A growing belief among investors that the UK’s exit from the EU will be delayed has prompted sharp moves upwards in sterling this week, while the Eurozone economy struggles for growth.
Sterling rose above $1.30 this week and by about 0.5 per cent overnight.
Joshua Mahony, market strategist at IG Group said the gains earlier in the week were partly driven by data from the Office for National Statistics (ONS) which showed UK wages rising at the fastest pace for eight years while unemployment fell to 4 per cent.
Improved economic data of that sort typically implies that interest rates may rise, which boosts the value of a currency.

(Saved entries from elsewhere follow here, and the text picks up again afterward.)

{"compound": "Ti₂GeSi₃", "space_group": "C2, monoclinic", "system": "As_Si (next to 5 Si and 5 Ti), 16.7% As-doped", "method": "PBE", "unit-cell parameter a [Å]": 4.897, "cell parameter along the b axis [Å]": 8.420, "unit-cell parameter c [Å]": 4.985, "average bond length at the dopant site (10 nearest neighbors) [Å]": 2.752, "volume change per atom [%]": 1.507}
{"compound": "InGa₂BP₄", "space_group": "Pmm2, orthorhombic", "method": "r2SCAN", "unit-cell parameter a [Å]": 3.726, "cell parameter along the b axis [Å]": 3.727, "unit-cell parameter c [Å]": 11.01}
{"compound": "Co₂GeSi", "space_group": "P2₁, monoclinic", "method": "PBEsol", "unit-cell parameter a [Å]": 4.474, "cell parameter along the b axis [Å]": 4.475, "unit-cell parameter c [Å]": 4.485}
{"compound": "Nb₂Si₃C₅", "space_group": "Imm2, orthorhombic", "method": "r2SCAN", "unit-cell parameter a [Å]": 3.162, "cell parameter along the b axis [Å]": 16.09, "unit-cell parameter c [Å]": 4.672}
{"compound": "TiNiSi₂", "space_group": "Pmm2, orthorhombic", "system": "Zn_Si (site 1 of 2), 1 out of 16", "method": "PBE", "unit-cell parameter a [Å]": 3.798, "cell parameter along the b axis [Å]": 3.826, "unit-cell parameter c [Å]": 3.555, "average bond length at the dopant site (12 nearest neighbors) [Å]": 2.656, "volume change per atom [%]": 0.464}
{"compound": "cadmium telluride", "system": "Al_Cd, 1 out of 16", "method": "PBEsol", "unit-cell parameter a [Å]": 6.496, "average bond length at the dopant site (4 nearest neighbors) [Å]": 2.673, "volume change per atom [%]": -0.021}
{"compound": "Sn3Ge2SiN8", "space_group": "Pm", "system": "V substituting for Sn (site 1 of 3), 16.7% V", "method": "r2SCAN", "unit-cell parameter a [Å]": 8.347, "cell parameter along the b axis [Å]": 3.192, "unit-cell parameter c [Å]": 8.368, "average bond length at the dopant site (4 nearest neighbors) [Å]": 1.865, "volume change per atom [%]": -1.938}
{"compound": "GaAlPAs", "space_group": "R3m", "system": "Si substituting for Ga, 1 in 7", "method": "r2SCAN", "unit-cell parameter a [Å]": 3.920, "unit-cell parameter c [Å]": 19.29, "average bond length at the dopant site (4 nearest neighbors) [Å]": 2.348, "volume change per atom [%]": -0.767}
{"compound": "alpha-titanium nitride iodide", "system": "Cl_I, 1 out of 8", "method": "PBE+D3(BJ)", "unit-cell parameter a [Å]": 3.470, "cell parameter along the b axis [Å]": 3.939, "unit-cell parameter c [Å]": 8.841, "average bond length at the dopant site (2 nearest neighbors) [Å]": 2.488, "volume change per atom [%]": -1.378}
{"compound": "TaWMo₂P₄", "space_group": "Amm2, orthorhombic", "method": "PBEsol", "unit-cell parameter a [Å]": 3.224, "cell parameter along the b axis [Å]": 6.432, "unit-cell parameter c [Å]": 11.19}
{"compound": "Mg₃ZnO₄", "space_group": "Pm-3m, cubic", "system": "Li_Zn, 1 out of 8", "method": "PBEsol", "unit-cell parameter a [Å]": 4.218, "average bond length at the dopant site (6 nearest neighbors) [Å]": 2.151, "volume change per atom [%]": -0.668}
{"compound": "GaAlO₃", "space_group": "R3c, rhombohedral", "system": "Si_Ga, 1 out of 8", "method": "PBEsol", "unit-cell parameter a [Å]": 4.892, "unit-cell parameter c [Å]": 13.24, "average bond length at the dopant site (6 nearest neighbors) [Å]": 1.838, "volume change per atom [%]": 0.343}
{"compound": "CdZnPbO₄", "space_group": "Pmma, orthorhombic", "method": "PBE", "unit-cell parameter a [Å]": 6.358, "cell parameter along the b axis [Å]": 3.415, "unit-cell parameter c [Å]": 9.109, "crystal density [g cm⁻³]": 7.540, "avg. NN distance r_NN [Å]": 2.091, "average distance from Pb to its 6 nearest neighbors [Å]": 2.242}
{"compound": "BiSbSeTe₂", "space_group": "R3m, rhombohedral", "method": "PBE+D3(BJ)", "unit-cell parameter a [Å]": 4.237, "unit-cell parameter c [Å]": 29.44, "crystal density [g cm⁻³]": 7.237, "avg. NN distance r_NN [Å]": 3.012, "mean layer spacing [Å]": 9.812}
{"compound": "Ba₂TiRuO₆", "space_group": "P4/mmm, tetragonal", "method": "PBEsol", "unit-cell parameter a [Å]": 3.955, "unit-cell parameter c [Å]": 7.975}
{"compound": "Sc3AlN4", "space_group": "Pm-3m", "system": "Si substituting for N (next to 6 Sc), 1 in 16", "method": "PBE", "unit-cell parameter a [Å]": 4.499, "average bond length at the dopant site (6 nearest neighbors) [Å]": 2.405, "volume change per atom [%]": 4.700}
{"compound": "fergusonite lanthanum niobate", "space_group": "C2/c, monoclinic", "method": "PBEsol", "unit-cell parameter a [Å]": 7.248, "cell parameter along the b axis [Å]": 11.43, "unit-cell parameter c [Å]": 5.158, "crystal density [g cm⁻³]": 6.022, "avg. NN distance r_NN [Å]": 1.974, "conventional unit cell angle β [deg]": 130.2, "measured": "a = 5.558, b = 11.529, c = 5.201 Å (monoclinic fergusonite, 300 K, I2/a setting, powder XRD, on the paper's own axes), density = 5.906 g/cm³ (monoclinic, powder, X-ray density, XRD unit cell)"}
{"compound": "ScInGaN₃", "space_group": "P3m1, trigonal", "system": "Ge_Ga, 1 out of 4", "method": "PBE", "unit-cell parameter a [Å]": 3.441, "unit-cell parameter c [Å]": 8.366, "average bond length at the dopant site (4 nearest neighbors) [Å]": 1.978, "volume change per atom [%]": 0.903}
{"compound": "NbRh", "space_group": "P4/mmm, tetragonal", "system": "Zr_Nb, 1 out of 16", "method": "r2SCAN", "unit-cell parameter a [Å]": 2.869, "unit-cell parameter c [Å]": 3.829, "average bond length at the dopant site (12 nearest neighbors) [Å]": 2.862, "volume change per atom [%]": 0.785}
{"compound": "WReO6", "space_group": "P4/mmm", "method": "PBE", "unit-cell parameter a [Å]": 3.813, "unit-cell parameter c [Å]": 7.631}
{"compound": "BaPd2As2", "space_group": "P4/mmm", "method": "r2SCAN", "unit-cell parameter a [Å]": 4.375, "unit-cell parameter c [Å]": 5.818, "crystal density [g cm⁻³]": 7.456, "avg. NN distance r_NN [Å]": 2.741, "average distance from As to its 6 nearest neighbors [Å]": 2.675, "measured": "a = 4.346, c = 5.758 Å (CeMg2Si2 type)"}
{"compound": "RhPtO4", "space_group": "Cmmm", "system": "Bi substituting for Pt, 1 in 4", "method": "PBE", "unit-cell parameter a [Å]": 6.544, "cell parameter along the b axis [Å]": 6.544, "unit-cell parameter c [Å]": 3.200, "average bond length at the dopant site (6 nearest neighbors) [Å]": 2.147, "volume change per atom [%]": 4.343}
{"compound": "Al₃InPAs₂Sb", "space_group": "Amm2, orthorhombic", "method": "r2SCAN", "unit-cell parameter a [Å]": 3.780, "cell parameter along the b axis [Å]": 10.80, "unit-cell parameter c [Å]": 7.898}
{"compound": "LaAg₂", "space_group": "Fd-3m, cubic", "method": "PBEsol", "unit-cell parameter a [Å]": 8.088}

DFT results

r2SCAN+SOC predicts that trigonal Nb₃TiC₂P₂ (space group P3m1) has a density of states within about 0.2 eV of the Fermi level of 0.262 states/eV per atom.
r2SCAN50 predicts that tetragonal Sr₄SbTe₂Cl (space group I4/mmm) (+1.2% (100) biaxial strain) has a calculated smallest direct gap of 3.856 eV.
GGA-PBEsol gives triclinic Al₂ZnSeTe₃ (space group P1) (-0.75% [001] uniaxial strain) a static dielectric constant of 11.
r²SCAN predicts that cubic RhRuTa₂ (space group Fm3̄m) has a density of 14.76 g/cm³, a mean distance to the nearest neighbour of 2.744 Å, a lattice constant a of 6.338 Å and a mean distance from the Ta site to its 8 nearest neighbours of 2.744 Å.
In the lab, unstrained CaNb2O6 (Pbcn) shows a volume of 12.41 Å³/atom (diffraction). MACE-MPA-0 (machine-learned potential) gives CaNb2O6 (space group C2/m) (-0.5% biaxial strain in the (001) plane) a volume of 14 Å³/atom.
HSE06 gives tetragonal AlGa₂ZnCa (space group I4̄m2) (+3% (001) biaxial strain) (remark: without LO-TO splitting) a highest zone-center phonon frequency of 260 cm-1.
HSE06 predicts that CdLaAg2 (space group R-3m) has a density of states within about 0.2 eV of the Fermi level of 0.710 states/eV per atom, a mean Fermi velocity of 5.325 10⁵ m/s, a shear modulus (Hill average) of 16.65 GPa, a Young's modulus (Hill average) of 45.43 GPa, an elastic constant C11 of 97.07 GPa and an elastic constant C12 of 47.07 GPa.
SOGGA gives Pt2AgAu (space group P2/m) (+1% biaxial strain in the (001) plane) a volume of 16 Å³/atom.
GGA-PBEsol predicts that orthorhombic Zn₅S₄Se (space group Imm2) has a formation energy of -0.8 eV/atom.
PBEsol+D3 predicts that tetragonal Cs₂GeCl₅Br (space group I4mm) (+0.8% [110] uniaxial strain) has an energy relative to the unstrained cell of 0.115 meV/atom and a uniaxial stress, positive in tension of 0.155 GPa.
vdW-DF3-opt2 predicts that orthorhombic MgGe₂O₅ (space group Cmcm) has a calculated smallest direct gap of 2.704 eV.
GGA-PBEsol gives tetragonal CuSc₂Mg₂ (space group I4/mmm) (-1.5% strain along [100], no Poisson relaxation) a density of states within about 0.2 eV of the Fermi level of 0.893 states/eV per atom.
BEEF-vdW predicts that KGeSb (space group P3m1) has a lowest optical phonon at the zone centre (negative if imaginary) of 77.95 cm⁻¹.
GGA-PBEsol gives trigonal Ti₂WS₅Te (space group P3m1) (remark: doubtful: it includes the strain energy of another functional's geometry) a formation energy of -1.0 eV/atom.
GGA-PBEsol predicts that monoclinic K₂H₂TeS (space group Cm) has a density of 2.763 g/cm³, a mean distance to the nearest neighbour of 2.002 Å, a mean distance from Te to its nearest neighbour of 2.489 Å and a mean distance from S to its nearest neighbour of 2.489 Å.
r²SCAN predicts that chalcopyrite magnesium silicon arsenide (space group I4̄2d) (+1.6% (100) biaxial strain) has a lowest optical phonon at the zone centre (negative if imaginary) of 86.41 cm⁻¹, a mean lattice thermal conductivity at 300 K of 22.01 W/(m K), a lattice thermal conductivity across the c axis at 300 K of 21.76 W/(m K), a lattice thermal conductivity along the c axis at 300 K of 22.52 W/(m K) and a mean lattice thermal conductivity at 300 K with a single isotope of each element of 22.26 W/(m K).
optB88-vdW predicts that orthorhombic PtYLaGe (space group Amm2) has a density of states within about 0.2 eV of the Fermi level of 0.530 states/eV per atom and a mean Fermi velocity of 3.144 10⁵ m/s.
rVV10 gives monoclinic VNbMgO₂F₈ (space group Cm) a bulk modulus of 25 GPa.
TM predicts that cubic NiWTi₂ (space group Fm3̄m) has a volume of 14 Å³/atom.
optPBE-vdW gives Y2PtAg (space group Fm-3m) (remark: without LO-TO splitting) a highest zone-center phonon frequency of 164 cm-1.
optB88-vdW gives tetragonal NiRh₂YB (space group P4/mmm) a lowest optical phonon at the zone centre (negative if imaginary) of 78.79 cm⁻¹.
GGA-PBEsol predicts that tetragonal NiZrHf₂ (space group P4/mmm) has a volume of 18 Å³/atom.
r²SCAN predicts that tetragonal PtRh₂LuB (space group P4/mmm) has a volume of 15 Å³/atom.
GGA-PBEsol gives HfTa2Mo (space group P4/mmm) a phonon-limited resistivity at 300 K of 25 μΩ cm.
Stillinger-Weber (force field) gives orthorhombic ZnCdSeTe (space group Pmm2) (+3% (001) biaxial strain) an energy relative to the unstrained cell of 11.32 meV/atom and a mean in-plane stress, positive in tension of 2.140 GPa.
HSE06 gives Ba2AlNbO6 (space group Fm-3m) (on the lattice of Ba2AlBiO6) a lowest optical phonon at the zone centre (negative if imaginary) of 124.1 cm⁻¹.
HSE06 gives Mo2RuIr5Al4 (space group I4/mmm) a volume of 14 Å³/atom.
HSE06 gives rhombohedral ZnMgLi₂N₂ (space group R3m) a calculated band gap of 2.6 eV.
When unstrained AgInTe2 (I-42d) is measured, the static permittivity is 16.1 (298 K). GGA-PBEsol gives tetragonal silver indium ditelluride (space group I4̄2m) (+0.5% (110) biaxial strain) (remark: doubtful) a static dielectric constant of 14.
r²SCAN predicts that YCuO2 (space group C2/m) has a highest zone-centre vibration of the computed cell of 679.4 cm⁻¹.
MACE-MPA-0+D3(BJ) (machine-learned potential) predicts that monoclinic InGeS₃ (space group C2/m) has a formation energy of -0.5 eV/atom.
In experiments on unstrained BN (F-43m), the volume is 5.91 Å³/atom (diffraction). LDA gives cubic boron nitride (+0.5% (111) biaxial strain) a volume of 6 Å³/atom.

Calculated properties

When Ca₁₂MgPd₅ (space group Immm) is calculated with r2SCAN, the avg. Bader vol. (Ca) is 19.3 Å3, the avg. Bader vol. (Mg) is 77.0 Å3 and the avg. Bader vol. (Pd) is 44.7 Å3.
When LaPt₄Zn (space group F4̄3m) is calculated with r2SCAN, the avg. Bader vol. (La) is 18.8 Å3, the avg. Bader vol. (Pt) is 19.1 Å3 and the avg. Bader vol. (Zn) is 15.3 Å3.
We ran r2SCAN on Lu₂GeO₅ (space group P2₁/c) and found that its avg. Bader vol. (Lu) is 11.8 Å3, its avg. Bader vol. (Ge) is 8.1 Å3 and its avg. Bader vol. (O) is 14.2 Å3.
We ran r2SCAN+U on Nd₃Ti₄O₁₂ (space group Pnma) and found that its avg. Bader vol. (Nd) is 15.6 Å3, its avg. Bader vol. (Ti) is 7.1 Å3 and its avg. Bader vol. (O) is 12.9 Å3.
We ran r2SCAN on cubic GaV₄Se₈ and found that its avg. Bader vol. (Ga) is 14.6 Å3, its avg. Bader vol. (V) is 10.3 Å3 and its avg. Bader vol. (Se) is 26.2 Å3.
We ran r2SCAN on Ho₂Mn₁₂P₇ (space group P6̄) and found that its avg. Bader vol. (Ho) is 14.8 Å3, its avg. Bader vol. (Mn) is 11.4 Å3 and its avg. Bader vol. (P) is 18.2 Å3.
We ran r2SCAN on tetragonal ruthenium sesquisilicide and found that its avg. Bader vol. (Ru) is 16.9 Å3 and its avg. Bader vol. (Si) is 11.6 Å3.
When BaLaB12 (space group Fm-3m) is calculated with r2SCAN, the avg. Bader vol. (Ba) is 21.2 Å3, the avg. Bader vol. (La) is 20.2 Å3 and the avg. Bader vol. (B) is 8.9 Å3.
We ran r2SCAN on SrBe₂Si₂O₇ (space group Pmn2₁) and found that its avg. Bader vol. (Sr) is 17.9 Å3, its avg. Bader vol. (Be) is 1.4 Å3, its avg. Bader vol. (Si) is 2.7 Å3 and its avg. Bader vol. (O) is 14.5 Å3.
We ran r2SCAN on potassium pentavanadate (space group P31m) and found that its avg. Bader vol. (K) is 19.9 Å3, its avg. Bader vol. (V) is 7.3 Å3 and its avg. Bader vol. (O) is 16.4 Å3.
We ran r2SCAN on Fe₂Rh₄ZnGa (space group P4/mmm) and found that its avg. Bader vol. (Fe) is 10.1 Å3, its avg. Bader vol. (Rh) is 16.2 Å3, its avg. Bader vol. (Zn) is 10.5 Å3 and its avg. Bader vol. (Ga) is 10.9 Å3.
We ran r2SCAN on K₃LiHg₂F₉ (space group P3̄m1) and found that its avg. Bader vol. (K) is 20.1 Å3, its avg. Bader vol. (Li) is 2.9 Å3, its avg. Bader vol. (Hg) is 16.0 Å3 and its avg. Bader vol. (F) is 15.4 Å3.
We ran r2SCAN on Cs₂SeF₆ (space group P3̄m1) and found that its avg. Bader vol. (Cs) is 33.5 Å3, its avg. Bader vol. (Se) is 9.6 Å3 and its avg. Bader vol. (F) is 15.8 Å3.
We ran r2SCAN on Hf₂TiNi₄Sb₄ (space group I4̄2m) and found that its avg. Bader vol. (Hf) is 14.2 Å3, its avg. Bader vol. (Ti) is 11.1 Å3, its avg. Bader vol. (Ni) is 16.2 Å3 and its avg. Bader vol. (Sb) is 27.0 Å3.
When MgCdZn2Te4 (space group I-42m) is calculated with r2SCAN+rVV10, the avg. Bader vol. (Mg) is 7.5 Å3, the avg. Bader vol. (Cd) is 24.1 Å3, the avg. Bader vol. (Zn) is 17.2 Å3 and the avg. Bader vol. (Te) is 45.4 Å3.
When Au₅Ge₂Sb₂ (space group C2/m) is calculated with r2SCAN, the avg. Bader vol. (Au) is 23.7 Å3, the avg. Bader vol. (Ge) is 17.7 Å3 and the avg. Bader vol. (Sb) is 24.1 Å3.
We ran r2SCAN on Sc₃PdAl₂ (space group P4/mmm) and found that its avg. Bader vol. (Sc) is 12.0 Å3, its avg. Bader vol. (Pd) is 26.0 Å3 and its avg. Bader vol. (Al) is 25.4 Å3.
When Cs2Th(PO4)2 (space group I41/amd) is calculated with r2SCAN, the avg. Bader vol. (Cs) is 34.4 Å3, the avg. Bader vol. (Th) is 17.4 Å3, the avg. Bader vol. (P) is 2.8 Å3 and the avg. Bader vol. (O) is 16.4 Å3.
When Pt₃Cd (space group Cmmm) is calculated with r2SCAN, the avg. Bader vol. (Pt) is 16.9 Å3 and the avg. Bader vol. (Cd) is 13.3 Å3.
When AgZn₂In₂ (space group C2/c) is calculated with r2SCAN, the avg. Bader vol. (Ag) is 20.1 Å3, the avg. Bader vol. (Zn) is 17.4 Å3 and the avg. Bader vol. (In) is 23.1 Å3.
When Y₂PtZn₃ (space group Pmm2) is calculated with r2SCAN, the avg. Bader vol. (Y) is 15.8 Å3, the avg. Bader vol. (Pt) is 27.2 Å3 and the avg. Bader vol. (Zn) is 20.4 Å3.
We ran r2SCAN on Zr₂Co₃Pt (space group R3̄m) and found that its avg. Bader vol. (Zr) is 13.9 Å3, its avg. Bader vol. (Co) is 13.6 Å3 and its avg. Bader vol. (Pt) is 21.8 Å3.
We ran r2SCAN on NaPbB5O9 (space group P21/c) and found that its avg. Bader vol. (Na) is 8.8 Å3, its avg. Bader vol. (Pb) is 23.6 Å3, its avg. Bader vol. (B) is 1.4 Å3 and its avg. Bader vol. (O) is 15.1 Å3.
When calcium metasilicate (space group C2/m) is calculated with r2SCAN, the avg. Bader vol. (Ca) is 12.0 Å3, the avg. Bader vol. (Si) is 2.8 Å3 and the avg. Bader vol. (O) is 15.3 Å3.
When RuIr₃O₈ (space group Immm) is calculated with r2SCAN, the avg. Bader vol. (Ru) is 10.9 Å3, the avg. Bader vol. (Ir) is 12.0 Å3 and the avg. Bader vol. (O) is 10.0 Å3.
We ran r2SCAN on Zr3Fe4Ge2 (space group P-62m) and found that its avg. Bader vol. (Zr) is 14.3 Å3, its avg. Bader vol. (Fe) is 15.1 Å3 and its avg. Bader vol. (Ge) is 20.9 Å3.
When ZrPdAs₂ (space group P4/nmm) is calculated with r2SCAN, the avg. Bader vol. (Zr) is 14.0 Å3, the avg. Bader vol. (Pd) is 16.1 Å3 and the avg. Bader vol. (As) is 20.2 Å3.
When Na₄Ga₃Ge₃O₁₂I sodalite is calculated with r2SCAN, the avg. Bader vol. (Na) is 9.5 Å3, the avg. Bader vol. (Ga) is 9.2 Å3, the avg. Bader vol. (Ge) is 8.2 Å3, the avg. Bader vol. (O) is 19.3 Å3 and the avg. Bader vol. (I) is 68.4 Å3.
When La2Zr2O5Se2 (space group I4/mmm) is calculated with r2SCAN, the avg. Bader vol. (La) is 18.8 Å3, the avg. Bader vol. (Zr) is 11.2 Å3, the avg. Bader vol. (O) is 16.7 Å3 and the avg. Bader vol. (Se) is 29.1 Å3.
When Rb₆ZnS₄ (space group P6₃mc) is calculated with r2SCAN+rVV10, the avg. Bader vol. (Rb) is 28.5 Å3, the avg. Bader vol. (Zn) is 13.7 Å3 and the avg. Bader vol. (S) is 37.9 Å3.
We ran r2SCAN on LaYCu4Sn4 (space group P4mm) and found that its avg. Bader vol. (La) is 23.3 Å3, its avg. Bader vol. (Y) is 17.8 Å3, its avg. Bader vol. (Cu) is 16.9 Å3 and its avg. Bader vol. (Sn) is 25.0 Å3.
We ran r2SCAN on Mg2RhIn (space group P4/mmm) and found that its avg. Bader vol. (Mg) is 6.0 Å3, its avg. Bader vol. (Rh) is 30.1 Å3 and its avg. Bader vol. (In) is 31.2 Å3.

A vote on the Prime Minister’s EU withdrawal agreement with a series of amendments, one of which, if passed, would make it less likely that the UK could leave the EU in March without a deal, will take place next week, and sterling’s strength is also based on the view that the MPs will vote in a way that makes a no deal Brexit less likely, and the market has interpreted this as being positive for sterling.
Meanwhile investors in the Eurozone economy have been buying government bonds in recent days as fears rose about the health of the economic bloc.
German manufacturing data released this week showed that sector of the bloc’s largest economy was shrinking. The data showed the sector to be in the worst shape it has been for more than four years.
Earlier this week the International Monetary Fund cut its forecasts for growth in the Eurozone, predicting 1.8 per cent in 2018 and 1.6 per cent in 2019 - a cut of 0.3 percentage points on its previous prediction.
The downgrade has been prompted by weak industrial production in Germany, weak domestic demand in Italy and the negative impact of street protests in France.
The market response to the data was to buy government bonds, typically viewed as a safe haven asset class.